Total operating costs
    2.61       1.17  
 
           
 
               
Gross margin before DD&A
  $ 8.13     $ 3.92  
 
           
Gross margin percentage
    76 %     77 %
Our production costs (lease operating expenses and transportation costs) and production taxes for the six month ended June 30, 2008 increased $2,332, due primarily to adding new operating areas and to increased production as discussed above. LOE per Mcfe increased from $0.84 to $2.04 per Mcfe primarily due to the addition of new operating areas with higher oil production which results in higher LOE costs as well as an increase in transportation costs related to oil in the Central Kansas Uplift.

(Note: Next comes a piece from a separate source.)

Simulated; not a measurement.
{"formula": "C24H34N2O2Si2", "space_group": "P-1", "property": "spin–orbit splittings at the band edges", "method": {"name": "r²SCAN with spin–orbit coupling", "program": "dft", "known_error": "In our tests on 11 semiconductors with no atom heavier than tellurium, r²SCAN's split-off energies were typically 5% under the measured ones (in Carrier and Wei, arXiv:cond-mat/0403409), while its gaps are usually too narrow, and its spin splittings have had only one test against measurement (Sakano et al., arXiv:1205.3005)."}, "notes": ["The bands, and so the gap, were made self-consistent with spin–orbit coupling, with no atom moved.", "The crystal has an inversion, which with time reversal keeps every level twofold, so no band's spins are split.", "Coordinates of k are in the reciprocal axes of the conventional cell.", "The remaining notes are on the crystal's structure and ground state.", "In a crystal of molecules, the gap in r²SCAN+rVV10 was typically 35 to 45% narrower than by G₀W₀ in our tests."], "values": {"r²SCAN_gap_without_the_coupling_eV": 4.11, "r²SCAN_gap_with_the_coupling_eV": 4.11, "valence_top_at": "zone-boundary point k = (0, 0, 0.5)", "conduction_bottom_at": "zone-boundary point k = (0, 0, 0.5)", "valence_spin_splitting_meV": 0, "valence_spin_splitting_coefficient_α_eV_Å": 0, "conduction_spin_splitting_meV": 0, "conduction_spin_splitting_coefficient_α_eV_Å": 0}, "structure": {"cell": {"a": 6.204, "b": 9.199, "c": 10.544, "alpha": 87.51, "beta": 73.05, "gamma": 82.98}, "sites": [["N", "2i", 0.1983, 0.1046, 0.1152], ["H", "2i", 0.0519, 0.8606, 0.0611], ["H", "2i", 0.024, 0.3784, 0.5541], ["H", "2i", 0.097, 0.2847, 0.8549], ["H", "2i", 0.1345, 0.9467, 0.3424], ["H", "2i", 0.1724, 0.6081, 0.2294], ["H", "2i", 0.1783, 0.4492, -0.0063], ["H", "2i", 0.1876, 0.2227, 0.5961], ["H", "2i", 0.1864, 0.7281, 0.7035], ["H", "2i", 0.2306, 0.0405, 0.7435], ["H", "2i", 0.246, 0.3992, 0.6251], ["H", "2i", 0.2602, 0.6736, 0.535], ["H", "2i", 0.3002, 0.9702, 0.8853], ["H", "2i", 0.3033, 0.8497, 0.5744], ["H", "2i", 0.3429, 0.025, 0.3915], ["H", "2i", 0.4216, 0.8466, 0.1414], ["H", "2i", 0.4547, 0.5715, 0.1299], ["H", "2i", 0.485, 0.7782, 0.2866], ["Si", "2i", 0.4, 0.3376, 0.3884], ["C", "2i", 0.1119, 0.1836, 0.9119], ["C", "2i", 0.1703, 0.2181, 0.0351], ["C", "2i", 0.1945, 0.3345, 0.5565], ["C", "2i", 0.2024, 0.36, 0.061], ["C", "2i", 0.2629, 0.1269, 0.2224], ["C", "2i", 0.272, 0.3825, 0.1716], ["C", "2i", 0.2899, 0.0701, 0.8261], ["C", "2i", 0.2961, 0.9932, 0.305], ["C", "2i", 0.3045, 0.2646, 0.2547], ["C", "2i", 0.3102, 0.7349, 0.6062], ["C", "2i", 0.3229, 0.5271, 0.2102], ["C", "2i", 0.4767, 0.8767, 0.2253], ["O", "2i", 0.3968, 0.5084, 0.3264]], "relaxed_in": "r²SCAN+rVV10", "starting_structure": "a measured one from the Crystallography Open Database"}, "ground_state": {"method": "r²SCAN+rVV10", "program": "dft", "energy_above_hull_meV_per_atom": 180, "magnetic_order": "none"}, "notes_on_the_results": {"notes": ["Without the coupling, neither edge is a threefold level that lies clear of the other bands, so no split-off energy is given."]}, "run_times": {"this_property": ["r²SCAN single point, 2 runs (64 atoms): 4 s (20 k-points) and 11 s (72 k-points) on 16 vCPUs (AMD EPYC).", "r²SCAN single point with band energies, 2 runs (64 atoms, 20 k-points): 11 s (bands at 24 k-points) and 31 s (bands at 104 k-points) on 16 vCPUs (AMD EPYC).", "r²SCAN+SOC single point with band energies (64 atoms, 20 k-points, with a search for the band edges over many further k-points): 25 s on 16 vCPUs (AMD EPYC).", "Together these used 22 vCPU-minutes."]}}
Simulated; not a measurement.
{"formula": "Cr4GeS8", "space_group": "F-43m", "property": "dielectric response", "method": {"name": "r²SCAN finite displacements for the vibrations and the Born charges, by forces and Berry phases, and PBEsol+U (U = 2.8 eV on Cr) perturbation theory for the electronic permittivity, at 0 K, in its magnetic order and averaged over that order's domains", "program": "dft", "known_error": "In our tests on magnetic insulators, nearly all with a U, PBEsol's electronic permittivity on its own structures was typically 17% above the measured one (17 crystals, whose mean errors ran from 5 to 40%), and in CrN, where it stood in as it does here, both permittivities were about 35% above those of one measured film."}, "notes": ["The remaining notes are on the crystal's structure and ground state.", "r²SCAN can choose the wrong magnetic order, or give one to a crystal that really has none."], "caution": "Some of these results are doubtful; see the notes after them.", "structure": {"cell": {"a": 9.866}, "sites": [["Cr", "16e", 0.385, 0.385, 0.385], ["Ge", "4a", 0, 0, 0], ["S", "16e", 0.1333, 0.1333, 0.1333], ["S", "16e", 0.6201, 0.6201, 0.6201]], "relaxed_in": "r²SCAN", "starting_structure": "a calculated one, made by putting other elements into a structure from the Materials Project or the Crystallography Open Database and relaxing it with the learned potential PET-OMat"}, "values": {"static_permittivity": null, "electronic_permittivity": null, "ionic_permittivity": null, "refractive_index": null, "principal_refractive_indices": null, "birefringence": null, "reflectance_below_the_gap": null, "electronic_polarisability_Å3_per_formula_unit": null, "static_permittivity_tensor": null, "electronic_permittivity_tensor": null, "born_charges_e": null, "infrared_active_frequencies_cm-1": null, "permittivity_that_each_adds": null, "other_optical_frequencies_cm-1": null, "highest_polar_longitudinal_frequency_cm-1": null}, "ground_state": {"method": "r²SCAN", "program": "dft", "energy_above_hull_meV_per_atom": 19, "magnetic_order": "antiferromagnetic"}, "notes_on_the_results": {"notes": ["Perturbation theory here doesn't take r²SCAN with spin, so the electronic permittivity is PBEsol+U's, on the same structure. HSE06 gave no electronic permittivity. The response to a field didn't converge with the k-points of our usual mesh, and no finer one was run. So PBEsol stood in for HSE06, with a U of 2.8 eV on Cr. In our tests PBEsol+U's value was 8 to 34% above HSE06's in seven magnets, and 81% in one with a narrow gap, so it doesn't compare well with another crystal's in HSE06.", "The numbers that follow are only as calculated, and are too unsure to count as results. In PBEsol+U the least direct gap is only 0.27 eV, under our limit of 0.3 eV, below which the response to a field may not be converged.", "Electronic permittivity ε∞, with the ions held: 12.53. Well below the gap and above the vibrations, the mean gives a refractive index of 3.540.", "Born charges in e, as means over directions: Cr +2.06 (principal values +1.42, +1.42 and +3.34), Ge +3.09, S1 −1.66 (principal values −2.45, −1.26 and −1.26), S2 −1.18 (principal values −1.49, −1.49 and −0.55).", "Static permittivity, with the ions free and the cell held: 14.5. Of the 2.00 that the ions add to the mean permittivity, 1.38 comes from the vibration at 344 cm⁻¹ (kinetic energy 67% S, 22% Cr and 11% Ge) and 0.45 from that at 298 cm⁻¹ (80% S and 16% Cr). The polar vibrations' mean frequency, weighted by what each adds and taken over inverse squares, is 334 cm⁻¹. That leaves out those under 298 cm⁻¹, which together add only 0.03.", "Optical vibrations at Γ, without the longitudinal shift, in cm⁻¹: 132 (×3), 136* (×3), 187* (×3), 190 (×2), 230 (×3), 251 (×2), 253, 298* (×3), 323 (×2), 326 (×3), 327* (×3), 340, 344* (×3), 367, 384* (×3). Those marked * are infrared-active. The lowest optical vibration's kinetic energy is 61% Cr and 39% S, and the highest one's 54% S and 46% Cr. With the field that a long polar wave brings, the highest frequency in any direction is 387 cm⁻¹.", "A comparison in PBEsol, with a U of 2.8 eV on Cr, on the crystal relaxed again, gave no result. In PBEsol+U the least direct gap is only 0.22 eV, under our limit of 0.3 eV, below which the response to a field may not be converged. That relaxation, and any run in PBEsol with phonons or Berry phases, count in this record's times, but not in its values.", "The remaining notes are on the crystal's structure and ground state.", "In its magnetic order, a distortion strains the crystal by up to 0.8% and shifts atoms by up to 0.04 Å, which is averaged out in the structure that is given.", "Without a U, the gap in r²SCAN of a compound with moments on an open d shell can be several times too narrow."]}, "run_times": {"this_property": ["r²SCAN finite-difference Γ-point phonons with their ground state (26 atoms, 96 k-points, spin-polarised): 12 min on 16 vCPUs (Intel Xeon).", "r²SCAN single point with Berry-phase polarisation, 15 runs (26 atoms, 144 k-points, spin-polarised): 35 s to 2.5 min each on 16 vCPUs, summing to 23 min.", "HSE06 single point (26 atoms, 3×3×3 k-mesh, spin-polarised): 80 s on 16 vCPUs (Intel Xeon).", "HSE06 DFPT permittivity and Born charges with their ground state (26 atoms, 3×3×3 k-mesh, spin-polarised): 34 min on 32 vCPUs (AMD EPYC).", "PBEsol+U single point, 6 runs (26 atoms, 36 k-points, spin-polarised): 22 to 57 s each on 4 vCPUs, summing to 4.4 min.", "PBEsol+U single point, 3 runs (26 atoms, spin-polarised): from 14 s to 20 s (both of those: 96 k-points) on 16 vCPUs, summing to 50 s.", "PBEsol+U search for the lowest filling of the orbitals (26 atoms, 8 k-points, spin-polarised, light settings): 13 s on 4 vCPUs (AMD EPYC).", "PBEsol+U single point with band energies, 4 runs (26 atoms, 96 k-points, spin-polarised): from 13 s (bands at 6 k-points) to 31 s (bands at 40 k-points) on 16 vCPUs, summing to 90 s.", "PBEsol+U DFPT permittivity and Born charges with their ground state (26 atoms, 96 k-points, further k-points of its own for the field's response, spin-polarised): 3.3 min on 16 vCPUs (AMD EPYC).", "PBEsol+U relaxation (26 atoms, 36 k-points, spin-polarised, 6 steps): 18 s on 16 vCPUs (AMD EPYC).", "Together these used 30 vCPU-hours."]}}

General and administrative expenses increased $4,515, from $4,060 to $8,575 for the six months ended June 30, 2008. The increase is due primarily to an increase in compensation expense of $4,320 related to (1) cash compensation related to additional headcount over the same prior year period ($877) and (2) the increase in non-cash compensation charges ($3,443) for presumed vesting of the 2006 LTIP and restricted stock awards ($699) and the actual vesting of the 2007 LTIP awards and 2008 LTIP Tranche 1 awards ($2,744), an increase in professional fees of $436 related to Sarbanes Oxley and financial consultant work performed in the first quarter of 2008 and an increase of $111 for office rent and related expenses due to the additional headcount and related office space. These increases were partially offset by an increase in the reclassification of billable G&A costs and G&A costs related to exploration activities of $402. There were no other individually significant increases or decreases.
Depletion, depreciation and amortization expense increased from $1,149 for the six months ended June 30, 2007 to $5,298 for the six months ended June 30, 2008. This increase is due primarily to the increased production and higher capitalized costs over the same prior year period.
During the six months ended June 30, 2008, we recorded a net unrealized loss (non-cash) on derivative contracts of $23,479. The loss represents marking the derivative contracts to market at June 30, 2008, based on the future expected prices of the related commodities (see discussion on fair value measurement above).
Net interest expense for the six months ended June 30, 2008 was $9,634 and included $7,370 and $1,419 of amortization of debt issuance discount and debt issuance costs (non-cash), respectively related to the 8% Senior Subordinated Convertible Notes. The remaining interest expense relates to net borrowings on our Amended Credit Facility and the convertible notes that were outstanding during the first half of 2008.
ITEM 3. QUANTITATIVE AND QUALITATIVE DISCLOSURES ABOUT MARKET RISK
The primary objective of the following information is to provide forward-looking quantitative and qualitative information about our potential exposure to market risks. The term “market risk” refers to the risk of loss arising from adverse changes in nature gas and oil prices and interest rates. The disclosures are not meant to be precise indicators of expected future losses, but rather indicators of reasonably possible losses depending on market dynamics. This forward-looking information provides indicators of how we view and manage (or anticipate managing) our ongoing market risk exposures.
Commodity Risk
The price we receive for our oil and natural gas production heavily influences our revenue, profitability, access to capital and future rate of growth. Oil and natural gas commodity prices have been volatile and unpredictable for several years. The prices we receive for our production depend on numerous factors beyond our control. Based on our production for the six months ended June 30, 2008, our income before income taxes for the period would have moved up or down approximately $15.00 for every $1.00 change in oil prices and $14.00 for every $0.10 change in natural gas prices.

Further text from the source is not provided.